Some of us Millennials graduated from college around 2008, we would enter a job market fundamentally different from all previous generations. Why young adults are still waiting to grow up? With high youth unemployment in many parts of the world and even surprisingly high unemployment, poor job quality and part-time work for many in Western countries, Millennials don't take anything for granted. 

 

Waithood, is not just a MENA (Middle East & North Africa) & Indian problem, I argue, it's something that touches hundreds of millions of Millennials everywhere. As the price of housing and the cost of living goes up, and as the quality of jobs deteriorates, it's Millennials who are especially feeling the crunch.

 

So it's no great wonder, young men and women are getting married and having children later and later, we simply can't afford it. This gives rise to fertility issues, more people staying single and never marrying and the later onset of career stability (if such a thing exists anymore). 

 

We used to think of those stuck in Waithood, as some dysfunctional minority, but what if we realized it's a significant part of an entire generation! The economic crunch also explains why Millennials are reputed to value things like travel, leisure, entertainment, developing meaningful hobbies and the quest for freedom at the expense of more traditional values. We have to do these things, to stay sane in an increasingly dysfunctional society. We are literally forced to migrate to places where the grass is greener. 

 

Millennials are the most educated generation in history and yet by the age of 30, when we are supposed to have enough stability to settle down, many of us are just getting started in the real world.
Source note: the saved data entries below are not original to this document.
Calculated properties

Within hybrid DFT (HSE06), interstitial Cr in zinc-blende GeSi (space group F-43m) (remark: a lower state may be missing; a less sure level; may be too deep; less sure for a partly filled d or f shell; this method missed its lab check) is found to have a (0/+1) charge transition level above the VBM of 1.06 eV and a (0/+1) charge transition level below the CBM of 0.03 eV.

Within RPBE//r2SCAN+rVV10, the removal of one surface atom as WF5(g) on initially clean W(110) after adsorption of 21.2 F atoms per nm² (0.85 nm² supercell) (remark: not checked against measurements; a rebuilt layer, which a real surface needn't reach; an upper bound) is found to have an E_rem, lowest value among the sites found, any ligands sourced from the surface of 0.91 eV.

Within r2SCAN-D4//ωB97X-D3(BJ), the capture of a free electron by vapor-phase Fe(OH)2 with dissociation to Fe(OH)⁻ + OH (remark: not checked against measurements) is found to have a thermochemical onset at 0 K of 3.33 eV.

Within ωB97M-V/SMD//B3LYP-D4, the aqueous cleavage of the Si-O bond of Si(OSiH3)2(CH3)-OSiH3 (a cluster model of a low-k organosilicate) by H2O2 (keeping its O-O bond) (explicit solvation by 3 further H2O, 1 mol dm⁻³ etchant, by an associative mechanism) (remark: this method missed its lab check) is found to have an electronic energy change on forming the reactant complex from the isolated reactants of -28.3 kJ/mol, an electronic energy change from the isolated reactants to the first TS (silicon–oxygen bond formation and 2 hydrogen transfers) of 38.6 kJ/mol, an electronic energy of the adduct intermediate relative to the separated reactants of 31.7 kJ/mol, an electronic energy of transition state 2, where the silicon–oxygen bond breaks and 2 hydrogen transfers occur, relative to infinitely separated reactants of 37.8 kJ/mol and an electronic energy of the product complex relative to the isolated reactants of -9.9 kJ/mol.

Within HSE06 on r2SCAN geometries, the 96 O atoms in amorphous InGaZnO4 (defect-free, quenched sample 8) (remark: such values missed their lab check; a learned potential made the glass) is found to have a mean absolute C_Q(¹⁷O) (all sites) of 3.77 MHz, a magnitude of the ¹⁷O quadrupole coupling constant C_Q averaged over the 48 atoms with 3 metal nearest neighbors of 4.80 MHz and a magnitude of the ¹⁷O quadrupole coupling constant C_Q averaged over the 47 atoms with 4 metal nearest neighbors of 2.66 MHz.

N on O's site next to interstitial H in Si2N2O (space group Cmc21) (charge +1, spin 1/2, about Cs symmetry, nucleus: N with 3 Si at 1.70 to 1.74 Å, 2.74 Å from the atom with the most spin, mean of 2 alike) was studied in hybrid DFT (HSE06), where its site-projected net spin of p character (PAW sphere) equals 0.036 electrons.

In on Al's site in α-Al2O3 (space group R-3c) (charge -2, In relaxed off the site, no free-carrier scattering, 1e20 defects/cm³) was studied in PBEsol (partly with r2SCAN force constants) + T-matrix and Boltzmann transport (remark: the same calculation in r2SCAN missed its lab check on dopants that give free carriers; the defect's scattering is probably a little low), where its mode-averaged phonon-defect scattering rate at 2 THz with only the interatomic force constants (IFCs) perturbed equals 1.7 ns⁻¹, its mode-averaged phonon-defect scattering rate at 3 THz with only the interatomic force constants (IFCs) perturbed equals 8.1 ns⁻¹, its mode-averaged phonon-defect scattering rate at 4 THz with only the interatomic force constants (IFCs) perturbed equals 26 ns⁻¹, its mode-averaged phonon-defect scattering rate at 6 THz with only the interatomic force constants (IFCs) perturbed equals 260 ns⁻¹, its mode-averaged phonon-defect scattering rate at 8 THz with only the interatomic force constants (IFCs) perturbed equals 200 ns⁻¹ and its mode-averaged phonon-defect scattering rate at 12 THz with only the interatomic force constants (IFCs) perturbed equals 260 ns⁻¹.

PCl3⁺ formation from gas-phase POCl3 (e⁻ + POCl3 → PCl3⁺ + O + 2e⁻) was studied in PBE0-D3(BJ)//ωB97X-D3(BJ) (remark: not checked against measurements), where its thermochemical onset at 0 K equals 14.76 eV.

Within rev-vdW-DF2, the surface step C2H2* + O* → CHC* + OH* on the (111) face of nickel (remark: this method missed its lab check) is found to have an E_TS − E_IS, with the reactants adsorbed separately as the initial state of 1.58 eV.

Within rev-vdW-DF2, the decomposition of surface-bound HCOOH to surface-bound HCOO and H on Ir(111) with 11.6 coadsorbed F atoms per nm² (supercell area of 1.03 nm²) (remark: not checked against measurements) is found to have a reaction energy at infinite separation of the adsorbed species of -0.12 eV.

the gas-phase reaction SiMe2Cl2 + H2O → SiMe2Cl(OH) + HCl was studied in r2SCAN-D4//PBE0-D3(BJ), where its enthalpy change of the reaction at 298 K equals -5.0 kJ/mol.

An O atom (bonded to 1 In, 1 Ga and 2 Zn at 1.87 to 2.21 Å) in amorphous 2:1:2 indium-gallium-zinc oxide (no defects, quench #2) was studied in DFT (r2SCAN) (remark: such values missed their lab check; a learned potential made the glass), where its C_Q(¹⁷O) equals 2.68 MHz and its EFG asymmetry parameter η equals 0.85.

Within rev-vdW-DF2, NO2 adsorbed on bare Cu(111) (coverage 1.14 per nm², intact) (remark: the same calculation in r2SCAN+rVV10 missed its lab check) is found to have an adsorption energy, negative when adsorption is favourable of -1.60 eV.

An oxygen–zinc divacancy (Va_O–Va_Zn) in wurtzite ZnO (space group P63mc) (net charge 0 e) was studied in DFT (r2SCAN), where its average Bader charge of 2 O atoms 2.6 Å from the defect center equals -1.24 e, its net atomic charge from Bader analysis for one O atom 2.7 Å from the center of the defect equals -1.24 e, its average Bader charge of 3 Zn atoms 2.9 Å from the defect center equals 1.21 e, its net atomic charge from Bader analysis for one Zn atom 3.1 Å from the center of the defect equals 1.28 e, its average Bader charge of 2 Zn atoms 3.3 Å from the defect center equals 1.27 e and its net atomic charge from Bader analysis for one Zn atom 3.4 Å from the center of the defect equals 1.27 e.

gaseous MoO2(SiCl3)Br was studied in ωB97X-D3(BJ) (remark: a species has a lower, rearranged form), where its permanent dipole moment equals 1.32 D.

Within rev-vdW-DF2//r2SCAN+rVV10, the reaction Co* + 2 Cl* → CoCl2(g) at the added Co atom (originally bonded to 4 Cl) on CoCl2(10-14) with one added CoCl2 unit (1.49 nm² cell) (remark: not checked against measurements) is found to have an etch product desorption energy of 1.27 eV.

Within ωB97M(2)//PBE0-D3(BJ), the gas-phase reaction Ga(OEt)3 + HF → GaF(OEt)2 + EtOH (remark: not checked against measurements) is found to have an enthalpy change of the reaction at 298 K of -22.3 kJ/mol.

Within r2SCAN+rVV10, an isolated slab with 2 metal-atom layers built from bulk P42/nmc Hf0.5Zr0.5O2 in the (101) orientation (pristine surface, alternating planes of hafnium and zirconium, indexed using lattice parameters 3.6, 3.6 and 5.2 Å) (remark: not checked against measurements) is found to have a mean cation q_Bader (cation layer 1 from the higher-E_vac face) of 2.67 e and a mean cation q_Bader (cation layer 2 from the higher-E_vac face) of 2.67 e.

an isolated Ru adatom on Ru(0001) with 0.25 ML of Mg substituted into the surface layer was studied in DFT-PBEsol (remark: the added element's arrangement is assumed), where its minimum adatom–Ru distance in the ground-state adsorption geometry equals 2.36 Å, its adatom height at the lowest-energy site, relative to the outermost atom of the clean surface equals 1.00 Å, its Bader charge in the ground-state adsorption site equals -0.36 e and its abs(m_s) of the adatom from Hirshfeld partitioning, lowest-energy adsorption site equals 0.00 Bohr magnetons.

Within DFT (r2SCAN), a Ga atom (bonded to 4 O; 3.61 Å from the defect) at an O vacancy holding two H (charge 0; as two H on metals; the missing O was bonded to 4 In; nearest metals In at 2.1 Å, In at 2.2 Å, In at 2.6 Å, In at 2.6 Å and In at 3.3 Å) in amorphous In-Ga-Zn oxide (In:Ga:Zn = 4:2:3) (remark: not checked against measurements; a learned potential made the glass; with the core hole its sign may differ) is found to have a Ga 1s binding energy shift without final-state effects, relative to the Ga average in the defect-free film of 0.04 eV and an initial-state chemical shift of the Ga 1s XPS binding energy from the same atom's defect-free value of -0.01 eV.

Within ωB97M-V without VV10//ωB97X-D3(BJ), gaseous MoF2Cl3 (name: trichlorodifluoromolybdenum) is found to have a total dipole moment of 0.25 D.

Within ωB97M-V//ωB97X-D3(BJ), the gas-phase dissociation Rh(CO)(PMe3)⁺ → Rh(CO)⁺ + PMe3 (remark: not checked against measurements) is found to have an E_diss at 0 K of 3.22 eV.

the gas-phase ion-pair formation e⁻ + AsN → As⁻ + N⁺ + e⁻ (parent molecule: arsenic mononitride) was studied in B2GP-PLYP-D3(BJ)//ωB97X-D3(BJ) (remark: not checked against measurements), where its thermochemical onset at 0 K equals 18.67 eV.

Within r2SCAN+rVV10 with HSE06 band edges, a Cd substitutional on W in 2H-WS2 (under the most favourable growth conditions for the dopant, Δμ_Cd = -1.57 eV and Δμ_W = -2.74 eV relative to the elemental phases) (remark: the defect may not keep this charge in a larger cell; not checked against measurements) is found to have a formation energy at the VBM for charge state +1 of 4.88 eV.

Here's why: 

Workless generation

Workers under 24 seeking jobs (%)

  • Greece58%
  • Spain57%
  • South Africa53%
  • Egypt39%
  • Italy39%
  • UK20%

World Bank

 

The problem is not just the lack of jobs, the endless cycle of internships, it's the lack of quality jobs without benefits. It's the lifestyle of taking part-time jobs just to make ends meet. It's about millions of men, not being able to provide for a family, and independent women not able to find men with their levels of education & ambition. It's about having bosses that aren't able to keep up with the pace of change and quitting companies who don't believe in innovation or collaborative work environments. 

 

This results in a lot of young people having to move back home multiple times and depend more on family for support: 

 

In Italty: 

  • "Bamboccioni" ("big dummy boys") - describes Italian men in their 20s and 30s who still live with their parents. 

In the UK: 

  • The "yo-yo generation" of young people in the UK that move back home after university.

In West Africa: 

  • In West Africa, "youthmen" are young men who haven't yet attained adulthood in society's eyes. 

In Japan and the US: 

Meanwhile, "freeters" in Japan and "slackers" in the US describe a legion of young people unable or unwilling to get a "proper" job.

 

So next time you think of Millennials as cyber-addicts who have no sense of responsibility, drive and who have a sense of privilege, remember the world we are faced with and the adaptation we have needed to make in order to survive. We look at Baby-boomers as a generation who had it easy at work, where a bit of ambition actually went a long way. 

 

The reality for us Millennials on the lower half of the spectrum is actually the following: 

  • Many of us won't own our own houses. 
  • Many of us won't have children for economic reasons. 
  • Many of us won't be able to plan for retirement properly or save up anything for our old age. (we recognize old age pensions may no longer exist at that time)
  • Many of us won't get married or will get married later in life (after 40). 
  • Many of us will change jobs, have trouble finding jobs, and change careers 10 times or more. 
  • Many of us will experience a life of continual transition, and will not experience the nuclear family stability of 2 full-time parents who work with 2.5 kids. 

 

The experience of "Waithood", is a whole new stage of life, an abyss between college and our professional lives, where some of us will squander (or innovate) the best years of our life or choose to become entrepreneurs instead and work in startups, to work to create a world that contributes to a post-capitalistic world. For most of us in Waithood, the social consequencesare quite dire. 

 

In some cultures, this means Millennial aren't even considered adults or have the potential to find a partner and lead what was once considered a "normal" life. This isn't a lifestyle choice, this is a reflection of the economies we live in, the hyper-educated societies we compete in and changing values in a hyper-corporate civilization where the ideal of equal opportunity & meritocracy is dead. A world, where the middle class is not what it once was, while the gap between the top 1% and the bottom 80% continues to grow every year. Millennials live in a time when institutionalized inequality is normal and when new techno-castes will be born. 

 

Millennials basically have grown up in a world where capitalism is showing signs of failing and have gotten the short-end of the stick, just like their children will get the short end of the stick environmentally, with rising temperatures leading to more migrants and more crisis among the world's poor.